Assigned task:
Give the number of lines in the data that hold the string "substituting". Nothing else is needed.

── Record set ──

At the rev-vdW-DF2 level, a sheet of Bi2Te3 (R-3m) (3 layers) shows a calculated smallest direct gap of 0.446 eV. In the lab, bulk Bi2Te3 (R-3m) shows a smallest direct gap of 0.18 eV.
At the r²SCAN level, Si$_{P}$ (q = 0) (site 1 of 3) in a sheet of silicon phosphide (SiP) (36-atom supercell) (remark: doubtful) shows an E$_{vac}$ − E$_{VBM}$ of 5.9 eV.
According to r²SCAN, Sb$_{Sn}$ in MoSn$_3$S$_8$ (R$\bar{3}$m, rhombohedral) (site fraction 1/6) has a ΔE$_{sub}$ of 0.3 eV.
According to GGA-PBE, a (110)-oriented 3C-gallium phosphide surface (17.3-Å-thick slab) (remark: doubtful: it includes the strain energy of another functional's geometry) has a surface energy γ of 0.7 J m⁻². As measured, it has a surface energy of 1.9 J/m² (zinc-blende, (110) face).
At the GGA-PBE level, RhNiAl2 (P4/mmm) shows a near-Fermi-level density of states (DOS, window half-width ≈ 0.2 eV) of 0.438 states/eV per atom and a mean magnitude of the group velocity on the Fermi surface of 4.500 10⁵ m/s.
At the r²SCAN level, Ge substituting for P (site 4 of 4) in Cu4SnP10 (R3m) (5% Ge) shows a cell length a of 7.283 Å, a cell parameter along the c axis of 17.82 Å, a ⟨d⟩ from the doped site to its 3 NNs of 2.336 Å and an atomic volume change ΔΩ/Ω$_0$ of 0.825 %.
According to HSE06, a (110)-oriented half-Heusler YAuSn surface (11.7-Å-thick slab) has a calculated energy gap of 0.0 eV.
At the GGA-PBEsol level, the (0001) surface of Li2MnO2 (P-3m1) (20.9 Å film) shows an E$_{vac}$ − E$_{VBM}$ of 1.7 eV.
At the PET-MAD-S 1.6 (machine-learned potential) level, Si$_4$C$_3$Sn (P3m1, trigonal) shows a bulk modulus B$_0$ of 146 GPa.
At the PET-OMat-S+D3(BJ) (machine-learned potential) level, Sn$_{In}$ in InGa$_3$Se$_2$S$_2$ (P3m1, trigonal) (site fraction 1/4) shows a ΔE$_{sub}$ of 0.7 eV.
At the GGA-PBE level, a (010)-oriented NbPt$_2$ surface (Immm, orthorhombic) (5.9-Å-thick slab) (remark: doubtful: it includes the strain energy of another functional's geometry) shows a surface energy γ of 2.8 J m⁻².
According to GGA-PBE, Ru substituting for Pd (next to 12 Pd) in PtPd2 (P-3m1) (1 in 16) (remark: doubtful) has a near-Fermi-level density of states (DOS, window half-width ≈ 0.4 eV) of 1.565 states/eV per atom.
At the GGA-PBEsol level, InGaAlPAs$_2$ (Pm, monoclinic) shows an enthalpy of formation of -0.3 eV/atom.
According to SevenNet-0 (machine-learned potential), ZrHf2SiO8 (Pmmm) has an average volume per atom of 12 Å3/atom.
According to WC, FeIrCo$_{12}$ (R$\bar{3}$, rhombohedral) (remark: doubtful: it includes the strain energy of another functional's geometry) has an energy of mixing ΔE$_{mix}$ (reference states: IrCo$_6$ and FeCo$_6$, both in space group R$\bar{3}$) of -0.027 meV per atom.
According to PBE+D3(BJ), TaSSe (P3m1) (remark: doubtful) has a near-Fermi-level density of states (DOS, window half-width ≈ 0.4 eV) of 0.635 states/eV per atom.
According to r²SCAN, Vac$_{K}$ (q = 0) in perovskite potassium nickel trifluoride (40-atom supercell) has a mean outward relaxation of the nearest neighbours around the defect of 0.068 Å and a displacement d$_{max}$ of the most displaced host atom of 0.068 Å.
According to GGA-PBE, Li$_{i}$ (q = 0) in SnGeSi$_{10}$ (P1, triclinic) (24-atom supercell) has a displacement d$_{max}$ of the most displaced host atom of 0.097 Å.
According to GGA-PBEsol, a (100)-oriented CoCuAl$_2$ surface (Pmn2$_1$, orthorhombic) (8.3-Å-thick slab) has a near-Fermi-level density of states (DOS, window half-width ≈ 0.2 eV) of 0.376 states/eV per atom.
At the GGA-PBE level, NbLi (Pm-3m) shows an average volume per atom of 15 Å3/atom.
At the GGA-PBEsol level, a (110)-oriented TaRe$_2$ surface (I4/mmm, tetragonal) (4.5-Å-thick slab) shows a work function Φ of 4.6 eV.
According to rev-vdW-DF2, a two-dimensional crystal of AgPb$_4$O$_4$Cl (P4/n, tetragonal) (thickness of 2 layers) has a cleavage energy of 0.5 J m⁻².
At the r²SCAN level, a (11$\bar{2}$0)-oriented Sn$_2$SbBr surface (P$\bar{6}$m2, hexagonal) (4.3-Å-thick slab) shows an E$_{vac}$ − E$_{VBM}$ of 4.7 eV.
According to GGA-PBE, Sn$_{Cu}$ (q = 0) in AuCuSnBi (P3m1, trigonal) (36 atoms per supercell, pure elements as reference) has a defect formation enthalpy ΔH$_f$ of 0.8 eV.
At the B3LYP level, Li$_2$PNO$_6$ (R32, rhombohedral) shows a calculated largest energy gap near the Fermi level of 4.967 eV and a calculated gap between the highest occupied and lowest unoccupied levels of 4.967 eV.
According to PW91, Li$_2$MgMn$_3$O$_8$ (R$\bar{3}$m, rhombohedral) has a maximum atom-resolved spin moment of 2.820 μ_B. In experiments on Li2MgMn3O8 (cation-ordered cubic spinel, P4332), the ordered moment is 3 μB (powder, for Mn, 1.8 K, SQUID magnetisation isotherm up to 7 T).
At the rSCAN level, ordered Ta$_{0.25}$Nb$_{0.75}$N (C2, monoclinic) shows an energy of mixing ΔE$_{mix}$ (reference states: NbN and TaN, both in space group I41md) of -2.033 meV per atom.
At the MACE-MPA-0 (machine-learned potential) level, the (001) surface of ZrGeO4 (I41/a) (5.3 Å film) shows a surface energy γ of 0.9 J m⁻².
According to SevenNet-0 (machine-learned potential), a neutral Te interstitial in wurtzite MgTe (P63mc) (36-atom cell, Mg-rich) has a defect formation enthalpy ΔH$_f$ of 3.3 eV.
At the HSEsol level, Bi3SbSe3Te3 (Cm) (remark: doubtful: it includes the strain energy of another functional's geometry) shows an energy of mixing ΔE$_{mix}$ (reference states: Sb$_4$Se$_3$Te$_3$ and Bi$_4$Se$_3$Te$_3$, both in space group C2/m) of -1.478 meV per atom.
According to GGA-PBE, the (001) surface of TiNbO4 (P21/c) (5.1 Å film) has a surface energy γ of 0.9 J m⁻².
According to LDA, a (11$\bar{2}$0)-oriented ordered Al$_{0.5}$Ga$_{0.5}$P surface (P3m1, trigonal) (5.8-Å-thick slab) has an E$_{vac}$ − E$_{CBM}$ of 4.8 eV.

───
── Record set ──

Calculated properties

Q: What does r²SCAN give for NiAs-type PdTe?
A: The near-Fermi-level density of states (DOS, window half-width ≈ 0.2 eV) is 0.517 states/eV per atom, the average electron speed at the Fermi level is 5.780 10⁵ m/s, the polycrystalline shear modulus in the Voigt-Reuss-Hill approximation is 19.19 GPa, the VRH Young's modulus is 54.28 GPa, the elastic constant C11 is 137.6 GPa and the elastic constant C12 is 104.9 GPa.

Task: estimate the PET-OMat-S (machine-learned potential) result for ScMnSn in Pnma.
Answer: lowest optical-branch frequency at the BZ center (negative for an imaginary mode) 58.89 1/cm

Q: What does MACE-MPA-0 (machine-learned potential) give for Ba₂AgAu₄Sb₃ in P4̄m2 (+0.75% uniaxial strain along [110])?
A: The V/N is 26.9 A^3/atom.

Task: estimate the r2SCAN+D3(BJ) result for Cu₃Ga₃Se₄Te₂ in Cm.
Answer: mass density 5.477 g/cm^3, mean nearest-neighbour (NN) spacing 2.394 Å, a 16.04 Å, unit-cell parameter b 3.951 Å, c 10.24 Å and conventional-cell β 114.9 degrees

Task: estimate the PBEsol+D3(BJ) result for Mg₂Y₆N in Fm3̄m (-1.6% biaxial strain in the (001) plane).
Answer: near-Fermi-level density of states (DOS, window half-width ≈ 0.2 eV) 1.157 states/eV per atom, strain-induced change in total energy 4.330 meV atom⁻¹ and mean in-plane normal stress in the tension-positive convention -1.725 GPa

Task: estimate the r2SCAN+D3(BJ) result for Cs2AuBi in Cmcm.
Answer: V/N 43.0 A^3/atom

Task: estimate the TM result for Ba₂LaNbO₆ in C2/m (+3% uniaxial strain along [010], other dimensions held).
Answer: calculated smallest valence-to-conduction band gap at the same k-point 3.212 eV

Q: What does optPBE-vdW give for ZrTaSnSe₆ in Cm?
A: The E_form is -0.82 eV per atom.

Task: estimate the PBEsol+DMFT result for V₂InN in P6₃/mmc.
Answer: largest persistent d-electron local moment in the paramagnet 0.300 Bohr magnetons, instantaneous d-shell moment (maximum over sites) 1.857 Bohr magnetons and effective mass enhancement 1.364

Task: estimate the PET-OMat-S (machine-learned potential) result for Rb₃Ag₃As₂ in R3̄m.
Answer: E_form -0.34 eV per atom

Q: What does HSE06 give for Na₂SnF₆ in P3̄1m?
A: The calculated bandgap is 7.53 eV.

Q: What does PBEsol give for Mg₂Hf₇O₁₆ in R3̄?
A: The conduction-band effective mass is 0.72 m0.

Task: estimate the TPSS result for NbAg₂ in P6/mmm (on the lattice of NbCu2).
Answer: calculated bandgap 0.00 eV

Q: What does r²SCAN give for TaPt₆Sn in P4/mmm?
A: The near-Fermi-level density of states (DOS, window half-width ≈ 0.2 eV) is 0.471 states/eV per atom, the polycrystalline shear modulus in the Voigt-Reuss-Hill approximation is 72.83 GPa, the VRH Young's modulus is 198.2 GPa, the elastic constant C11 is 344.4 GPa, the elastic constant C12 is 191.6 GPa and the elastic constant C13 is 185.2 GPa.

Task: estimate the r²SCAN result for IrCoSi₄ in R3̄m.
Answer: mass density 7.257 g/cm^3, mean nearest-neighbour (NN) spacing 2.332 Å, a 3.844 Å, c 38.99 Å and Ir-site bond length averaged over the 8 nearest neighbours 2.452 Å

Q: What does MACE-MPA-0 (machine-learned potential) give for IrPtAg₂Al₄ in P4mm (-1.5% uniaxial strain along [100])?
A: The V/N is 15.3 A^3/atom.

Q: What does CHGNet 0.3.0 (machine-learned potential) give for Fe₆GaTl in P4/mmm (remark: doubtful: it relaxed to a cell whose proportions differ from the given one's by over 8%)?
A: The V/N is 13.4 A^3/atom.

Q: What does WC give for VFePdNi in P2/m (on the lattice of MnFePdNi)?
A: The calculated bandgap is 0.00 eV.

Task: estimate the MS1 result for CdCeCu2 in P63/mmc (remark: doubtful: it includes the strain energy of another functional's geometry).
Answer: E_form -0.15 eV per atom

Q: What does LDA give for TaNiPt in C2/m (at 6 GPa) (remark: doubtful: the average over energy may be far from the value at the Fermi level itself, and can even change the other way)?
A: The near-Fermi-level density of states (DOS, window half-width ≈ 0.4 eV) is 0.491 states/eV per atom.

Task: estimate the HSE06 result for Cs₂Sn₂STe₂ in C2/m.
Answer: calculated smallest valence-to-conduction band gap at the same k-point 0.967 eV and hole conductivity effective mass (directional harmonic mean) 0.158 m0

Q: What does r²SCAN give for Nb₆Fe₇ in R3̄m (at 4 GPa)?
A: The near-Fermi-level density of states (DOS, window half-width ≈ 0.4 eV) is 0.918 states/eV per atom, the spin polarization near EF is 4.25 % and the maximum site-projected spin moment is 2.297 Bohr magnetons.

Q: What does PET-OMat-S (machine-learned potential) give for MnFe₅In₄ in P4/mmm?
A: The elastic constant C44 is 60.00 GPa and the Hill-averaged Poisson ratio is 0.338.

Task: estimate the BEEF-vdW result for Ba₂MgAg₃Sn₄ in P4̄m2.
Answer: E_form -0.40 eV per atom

───
── Record set ──

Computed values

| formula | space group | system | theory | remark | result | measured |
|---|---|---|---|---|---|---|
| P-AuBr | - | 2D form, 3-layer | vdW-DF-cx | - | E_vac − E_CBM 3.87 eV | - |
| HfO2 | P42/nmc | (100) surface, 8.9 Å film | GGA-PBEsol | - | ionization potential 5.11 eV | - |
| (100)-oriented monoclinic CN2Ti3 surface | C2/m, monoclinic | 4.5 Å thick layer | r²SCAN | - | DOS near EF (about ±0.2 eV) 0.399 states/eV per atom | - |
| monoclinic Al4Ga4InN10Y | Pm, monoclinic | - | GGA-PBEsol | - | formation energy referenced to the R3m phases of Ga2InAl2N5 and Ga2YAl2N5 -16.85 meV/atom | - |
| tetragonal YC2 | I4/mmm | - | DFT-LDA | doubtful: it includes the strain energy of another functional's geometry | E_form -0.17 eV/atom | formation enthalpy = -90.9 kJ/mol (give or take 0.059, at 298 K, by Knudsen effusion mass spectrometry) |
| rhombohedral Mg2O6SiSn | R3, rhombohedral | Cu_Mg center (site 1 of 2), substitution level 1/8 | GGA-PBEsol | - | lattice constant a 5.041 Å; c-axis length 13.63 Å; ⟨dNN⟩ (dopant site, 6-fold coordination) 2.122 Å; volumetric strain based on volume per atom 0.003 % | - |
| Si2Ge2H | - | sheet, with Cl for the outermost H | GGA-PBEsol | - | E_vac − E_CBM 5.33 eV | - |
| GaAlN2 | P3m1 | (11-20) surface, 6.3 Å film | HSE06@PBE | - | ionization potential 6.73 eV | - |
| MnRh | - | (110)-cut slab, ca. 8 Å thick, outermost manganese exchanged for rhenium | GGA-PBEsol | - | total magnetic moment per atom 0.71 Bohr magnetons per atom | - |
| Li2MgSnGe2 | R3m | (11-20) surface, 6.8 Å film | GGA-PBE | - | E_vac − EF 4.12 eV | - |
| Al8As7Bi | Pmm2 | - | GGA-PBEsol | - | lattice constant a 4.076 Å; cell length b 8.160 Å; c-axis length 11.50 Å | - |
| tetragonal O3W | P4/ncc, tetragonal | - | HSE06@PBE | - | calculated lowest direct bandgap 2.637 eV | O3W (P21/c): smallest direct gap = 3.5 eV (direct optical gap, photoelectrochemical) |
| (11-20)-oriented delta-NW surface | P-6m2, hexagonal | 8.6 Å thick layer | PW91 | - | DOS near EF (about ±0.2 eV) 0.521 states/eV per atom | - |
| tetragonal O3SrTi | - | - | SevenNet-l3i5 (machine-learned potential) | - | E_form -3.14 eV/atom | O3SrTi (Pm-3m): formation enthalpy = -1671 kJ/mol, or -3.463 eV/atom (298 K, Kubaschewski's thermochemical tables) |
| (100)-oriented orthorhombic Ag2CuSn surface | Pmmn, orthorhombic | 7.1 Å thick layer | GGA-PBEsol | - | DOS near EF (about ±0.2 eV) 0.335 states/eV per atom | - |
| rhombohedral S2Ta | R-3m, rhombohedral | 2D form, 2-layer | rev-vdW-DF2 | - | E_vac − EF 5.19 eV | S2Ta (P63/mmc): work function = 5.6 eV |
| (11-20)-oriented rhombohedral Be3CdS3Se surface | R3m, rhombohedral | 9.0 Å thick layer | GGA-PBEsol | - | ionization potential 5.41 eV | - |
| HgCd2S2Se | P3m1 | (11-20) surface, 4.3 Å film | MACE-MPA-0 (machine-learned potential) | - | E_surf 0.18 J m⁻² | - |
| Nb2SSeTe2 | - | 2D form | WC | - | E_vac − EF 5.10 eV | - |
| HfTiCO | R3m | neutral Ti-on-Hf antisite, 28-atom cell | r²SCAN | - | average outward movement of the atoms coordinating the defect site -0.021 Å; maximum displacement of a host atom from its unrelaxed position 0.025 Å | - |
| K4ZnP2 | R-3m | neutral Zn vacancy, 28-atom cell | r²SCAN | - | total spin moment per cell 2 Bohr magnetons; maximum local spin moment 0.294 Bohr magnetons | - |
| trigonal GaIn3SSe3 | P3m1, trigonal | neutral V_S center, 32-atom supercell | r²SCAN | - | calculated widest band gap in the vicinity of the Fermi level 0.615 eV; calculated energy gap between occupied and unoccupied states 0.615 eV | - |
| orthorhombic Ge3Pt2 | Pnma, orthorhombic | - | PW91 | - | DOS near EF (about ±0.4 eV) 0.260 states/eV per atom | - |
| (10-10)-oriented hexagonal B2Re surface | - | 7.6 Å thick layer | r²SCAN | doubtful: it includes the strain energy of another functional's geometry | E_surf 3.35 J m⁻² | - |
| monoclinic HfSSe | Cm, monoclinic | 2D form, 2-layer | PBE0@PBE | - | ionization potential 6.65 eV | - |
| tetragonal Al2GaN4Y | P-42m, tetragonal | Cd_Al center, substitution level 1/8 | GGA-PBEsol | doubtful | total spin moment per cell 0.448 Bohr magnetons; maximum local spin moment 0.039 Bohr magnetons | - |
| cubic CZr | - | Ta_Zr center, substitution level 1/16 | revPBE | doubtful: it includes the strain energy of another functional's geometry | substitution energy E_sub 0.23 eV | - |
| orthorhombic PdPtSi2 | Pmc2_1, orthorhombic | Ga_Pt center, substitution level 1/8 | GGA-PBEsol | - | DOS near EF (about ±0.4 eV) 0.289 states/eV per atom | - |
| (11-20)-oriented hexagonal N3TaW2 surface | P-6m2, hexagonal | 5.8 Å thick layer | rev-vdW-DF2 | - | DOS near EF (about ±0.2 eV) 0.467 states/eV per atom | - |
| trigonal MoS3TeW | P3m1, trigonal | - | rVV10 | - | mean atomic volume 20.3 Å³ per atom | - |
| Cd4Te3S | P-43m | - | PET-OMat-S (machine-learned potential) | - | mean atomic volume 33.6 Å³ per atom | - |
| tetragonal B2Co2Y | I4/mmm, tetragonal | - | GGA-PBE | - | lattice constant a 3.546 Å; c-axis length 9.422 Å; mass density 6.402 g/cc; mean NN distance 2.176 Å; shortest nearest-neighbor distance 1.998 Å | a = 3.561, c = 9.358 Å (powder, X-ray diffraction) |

───

Written reply:
2